* [Task objective]
Within the lines below, find those that hold the string "never" and copy each one.

* [Extracted material]
DFT results

Q: What does r²SCAN give for RbAlS2 (space group #40)?
A: The a is 5.803 Å, the unit-cell parameter b is 12.39 Å, the unit-cell parameter c is 7.065 Å, the D_calc is 2.308 g/cc, the mean NN distance is 2.532 Å and the minimum nearest-neighbour distance is 2.250 Å.

Q: What does PET-OMat-S (machine-learned potential) give for Pd substituting for Al in NiAs-type AlP (space group P63/mmc) (1 in 24)?
A: The energy of substitution is 0.47 eV.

Simulation summary

At the DFT-r2SCAN level, barium disilicide (space group P6/mmm) shows a volume per atom of 25.0 Å³/atom. In experiments on it, the volume is 26.87 Å³/atom (diffraction).
At the MACE-MPA-0 (machine-learned potential) level, A-type lutetia shows a volume per atom of 12.7 Å³/atom. Measurements on Lu2O3 (I213) find a volume of 13.94 Å³/atom (diffraction).
At the DFT-PBEsol level, TaTi (space group Pmmm) ((1,1) superlattice) shows a volume per atom of 17.3 Å³/atom.
At the DFT-PBEsol level, Rh10SnPb (space group Cmmm) ((2,2) superlattice) shows a volume per atom of 14.6 Å³/atom.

{"formula": "reaction Co(Me-amd)* → Co(CH3NC(CH3)NCH2)* + H* on Co/Si-terminated CoSi2(110)", "case": "Me-amd: N,N'-dimethylacetamidinate", "xc": "harmonic transition-state theory on rev-vdW-DF2", "remark": "this method missed its lab check on barriers", "log10 of the forward rate coefficient in s⁻¹ at 200 °C": 5.6, "log10 of the forward rate coefficient in s⁻¹ at 300 °C": 6.9, "log10 of the forward rate coefficient in s⁻¹ at 400 °C": 7.8, "log10 kb (s⁻¹ per site, unit coverages) at 300 °C": 7.0}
Calculations on the (Fe(Ga)–V(N)) defect complex in wurtzite gallium(III) nitride in P63mc, no. 186 (charge +3, spin 5/2, about C3v symmetry, nucleus: Ga with 4 N at 1.93 to 1.95 Å, 5.0 Å from the atom with the most spin, mean of 3 alike) with PBEsol on HSE06 geometries (remark: the isotropic part lacks core polarization) yield an isotropic ⁶⁹Ga hyperfine coupling a of 0.69 MHz and an axial ⁶⁹Ga hyperfine coupling b (A∥ = a + 2b) of 0.14 MHz.

With r²SCAN on HSE06 geometries, we obtain for As(O) in β-gallia in C2/m, no. 12 (charge 0, spin 1/2, on the O site with 3 Ga at a mean 1.91 Å, about Cs symmetry, nucleus: Ga with 6 O at 1.94 to 2.09 Å, 4.46 Å from the atom with the most spin, mean of 2 alike) (remark: this charge is never the stable one; the isotropic part lacks core polarization; in a test radical the isotropic part was over 25% off the all-electron value) an isotropic ⁶⁹Ga hyperfine coupling a of 29.1 MHz and an axial ⁶⁹Ga hyperfine coupling b (A∥ = a + 2b) of 2.30 MHz.

With PBEsol on HSE06 geometries, we obtain for the (Sn(Ga)–F(i)) defect complex in monoclinic IGZO in P2/m, no. 10 (Ga and Zn ordered in rows, charge +1, spin 1/2, about Cs symmetry, nucleus: Ga with 5 O at 1.90 to 2.01 Å, 2.01 Å from the atom with the most spin) (remark: the isotropic part lacks core polarization) an isotropic ⁶⁹Ga hyperfine coupling a of -78.6 MHz and an axial ⁶⁹Ga hyperfine coupling b (A∥ = a + 2b) of -1.07 MHz.

Calculations on P(Ga) in zinc-blende gallium(III) arsenide (charge +1, spin 1/2, about C3v symmetry, nucleus: Ga with 4 As at 2.44 to 2.49 Å, 2.49 Å from the atom with the most spin, mean of 3 alike) with PBEsol on HSE06 geometries (remark: rough, as it's sensitive to the k-mesh; the isotropic part lacks core polarization) yield an isotropic ⁶⁹Ga hyperfine coupling a of -11.6 MHz and an axial ⁶⁹Ga hyperfine coupling b (A∥ = a + 2b) of 0.38 MHz.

First-principles data

Si2N2O (Cmc21), Al on Si's site next to a vacancy of N, charge -1, spin 1/2, about C1 symmetry, nucleus: Si with 1 O at 1.65 Å and 2 N at 1.74 to 1.76 Å, with the most spin by PBEsol on HSE06 geometries (remark: the isotropic part lacks core polarization) → Fermi-contact hyperfine coupling a for silicon-29 -667 MHz, axial component b of the ²⁹Si hyperfine tensor (A∥ = a + 2b) -33.7 MHz
4H-SiC (P63mc), nitrogen–oxygen complex (N_i–O_i), 4H polytype, charge +2, spin 1/2, about Cs symmetry, nucleus: Si with 1 N at 1.68 Å, 1 O at 1.74 Å and 2 C at 1.77 Å, 1.68 Å from the atom with the most spin by PBEsol on HSE06 geometries (remark: the isotropic part lacks core polarization) → Fermi-contact hyperfine coupling a for silicon-29 11.9 MHz, axial component b of the ²⁹Si hyperfine tensor (A∥ = a + 2b) -0.29 MHz
α-quartz SiO2 (P3221), magnesium–phosphorus complex (Mg_Si–P_Si), charge 0, spin 1/2, about C1 symmetry, nucleus: Si with 4 O at 1.58 to 1.64 Å, 4.02 Å from the atom with the most spin by r²SCAN on HSE06 geometries (remark: HSE06, which gave the structure, may spread the hole too far; the isotropic part lacks core polarization) → Fermi-contact hyperfine coupling a for silicon-29 10.9 MHz, axial component b of the ²⁹Si hyperfine tensor (A∥ = a + 2b) -0.85 MHz
Si, scandium interstitial (Sc_i), charge +1, spin 1, about C3v symmetry, nucleus: Si with 4 Si at 2.34 to 2.45 Å and 1 Sc at 2.82 Å, 2.82 Å from the atom with the most spin, mean of 3 alike by r²SCAN on HSE06 geometries (remark: the ground state is unsure; the isotropic part lacks core polarization) → Fermi-contact hyperfine coupling a for silicon-29 -4.49 MHz, axial component b of the ²⁹Si hyperfine tensor (A∥ = a + 2b) -4.85 MHz
β-Si3N4 (P63/m), phosphorus atom occupying a silicon lattice site (P_Si), charge 0, spin 1/2, about C1 symmetry, nucleus: Si with 4 N at 1.73 Å, 4.9 Å from the atom with the most spin by PBEsol on HSE06 geometries (remark: this charge is never the stable one; the isotropic part lacks core polarization) → Fermi-contact hyperfine coupling a for silicon-29 -43.3 MHz, axial component b of the ²⁹Si hyperfine tensor (A∥ = a + 2b) -1.93 MHz
zinc-blende SiGe (F-43m), B on Si's site next to a vacancy of Si, an ordered alloy, charge -1, spin 1, about Cs symmetry, nucleus: Si with 4 Ge at 2.40 to 2.42 Å, 2.42 Å from the atom with the most spin, mean of 2 alike by DD-PBE0 on HSE06 geometries (remark: the isotropic part lacks core polarization) → Fermi-contact hyperfine coupling a for silicon-29 -12.6 MHz, axial component b of the ²⁹Si hyperfine tensor (A∥ = a + 2b) -2.92 MHz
DFT results

Formula	Space group	Case	Functional	Result	measured
tetragonal Ta4CoP	I422	Te on the P site, on 1 of 4 sublattice sites	PBEsol	N(E) within ~0.4 eV of EF 0.659 states/eV per atom	-
cubic Cr3Al	Pm-3n	-	LDA	N(E) within ~0.4 eV of EF 0.668 states/eV per atom	-
cubic ScHfAl4	F-43m	neutral Hf vacancy, periodic cell with 48 atoms	LDA	N(E) within ~0.4 eV of EF 0.463 states/eV per atom	-
Sc3Ir2NiSn3	P31m	neutral Sn vacancy, 27-atom cell	HSE06	N(E) within ~0.4 eV of EF 0.314 states/eV per atom	-
orthorhombic Rh5Cu2	Immm	-	r²SCAN+D3(BJ)	N(E) within ~0.4 eV of EF 1.208 states/eV per atom	-
orthorhombic RuRhAl12	Amm2	neutral B interstitial, periodic cell with 28 atoms	r²SCAN+SOC	N(E) within ~0.4 eV of EF 0.297 states/eV per atom	-
trigonal Pd2In3	P-3m1	Ga on the In site (11-fold site), on 1 of 27 sublattice sites	PBEsol	N(E) within ~0.4 eV of EF 0.271 states/eV per atom	-
YRuZn4	F-43m	-	LDA	N(E) within ~0.4 eV of EF 0.572 states/eV per atom	-
SrCu2O3	Cmmm	-	BLYP	N(E) within ~0.4 eV of EF 0.340 states/eV per atom	-
CaLa3Te4	Cmmm	neutral Ca vacancy, 32-atom cell	PBEsol	N(E) within ~0.4 eV of EF 0.561 states/eV per atom	-
orthorhombic UB2C	-	neutral C-on-B antisite, periodic cell with 32 atoms	PBEsol	N(E) within ~0.4 eV of EF 0.979 states/eV per atom	-
rhombohedral TaS2	R-3m	Ge on the S site (site 1 of 2), 25% Ge-doped	rev-vdW-DF2	N(E) within ~0.4 eV of EF 0.495 states/eV per atom	-
A15 V3Au	Pm-3n	Ti substituting for Au, 1 in 8	r2SCAN	N(E) within ~0.4 eV of EF 1.225 states/eV per atom	-
triclinic Fe4Pt5Ni4	P-1	-	PBEsol	N(E) within ~0.4 eV of EF 0.996 states/eV per atom; spin polarisation in the vicinity of the Fermi level -40.38 %; largest atomic spin magnetic moment 2.901 μB	-
tetragonal Fe4Pt3Ni7	P4/mmm	-	optB86b-vdW	N(E) within ~0.4 eV of EF 1.151 states/eV per atom; spin polarisation in the vicinity of the Fermi level -40.50 %; largest atomic spin magnetic moment 2.651 μB	-
fcc Fe	Fm-3m	Co substituting for Fe, 3.7% Co	WC	N(E) within ~0.4 eV of EF 1.377 states/eV per atom; spin polarisation in the vicinity of the Fermi level -41.34 %; total magnetic moment per cell 68.6 μB; largest atomic spin magnetic moment 2.624 μB	-
tetragonal Ba2Bi	I4/mmm	neutral Ba vacancy (8-fold site), periodic cell with 30 atoms	rev-vdW-DF2	N(E) within ~0.4 eV of EF 0.555 states/eV per atom	-
hexagonal YCo4Al	P-6m2	-	r²SCAN+rVV10	N(E) within ~0.4 eV of EF 0.759 states/eV per atom; spin polarisation in the vicinity of the Fermi level -49.26 %; largest atomic spin magnetic moment 1.798 μB	YCo4Al (alloy, P6/mmm): ordered moment 1 μB (for Co, 2 K, powder neutron diffraction)
In4Sb3AsSn4S4	R3m	-	r2SCAN	N(E) within ~0.4 eV of EF 0.088 states/eV per atom; ΔH_mix relative to InSbSnS (R3m) and InAsSnS (R3m) 2.254 meV atom⁻¹	-
In4Ga2As3Sb3	Pm	-	HSE06	N(E) within ~0.4 eV of EF 0.039 states/eV per atom	-
InSb-IV	Cmcm	Ir substituting for In (site 1 of 2), 1 in 12	r2SCAN	N(E) within ~0.4 eV of EF 0.392 states/eV per atom	-
TaPt6Ga	P4/mmm	neutral Ta-on-Ga antisite, 32-atom cell	r²SCAN+SOC	N(E) within ~0.4 eV of EF 0.444 states/eV per atom	-
Y3GeTe2	C2/m	Sc substituting for Y (site 2 of 2), 1 in 18	HSEsol	N(E) within ~0.4 eV of EF 0.290 states/eV per atom	-
trigonal AlB2N2P	P3m1	C on the P site (3-fold site), 25% C-doped	TASK	N(E) within ~0.4 eV of EF 0.066 states/eV per atom	-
| Formula | Space group | Theory | Remark | Energy of mixing ΔE_mix (reference states: BaZnOSe and BaCdOSe, both in space group Pm) [meV per atom] |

* [Result]
With r²SCAN on HSE06 geometries, we obtain for As(O) in β-gallia in C2/m, no. 12 (charge 0, spin 1/2, on the O site with 3 Ga at a mean 1.91 Å, about Cs symmetry, nucleus: Ga with 6 O at 1.94 to 2.09 Å, 4.46 Å from the atom with the most spin, mean of 2 alike) (remark: this charge is never the stable one; the isotropic part lacks core polarization; in a test radical the isotropic part was over 25% off the all-electron value) an isotropic ⁶⁹Ga hyperfine coupling a of 29.1 MHz and an axial ⁶⁹Ga hyperfine coupling b (A∥ = a + 2b) of 2.30 MHz.
β-Si3N4 (P63/m), phosphorus atom occupying a silicon lattice site (P_Si), charge 0, spin 1/2, about C1 symmetry, nucleus: Si with 4 N at 1.73 Å, 4.9 Å from the atom with the most spin by PBEsol on HSE06 geometries (remark: this charge is never the stable one; the isotropic part lacks core polarization) → Fermi-contact hyperfine coupling a for silicon-29 -43.3 MHz, axial component b of the ²⁹Si hyperfine tensor (A∥ = a + 2b) -1.93 MHz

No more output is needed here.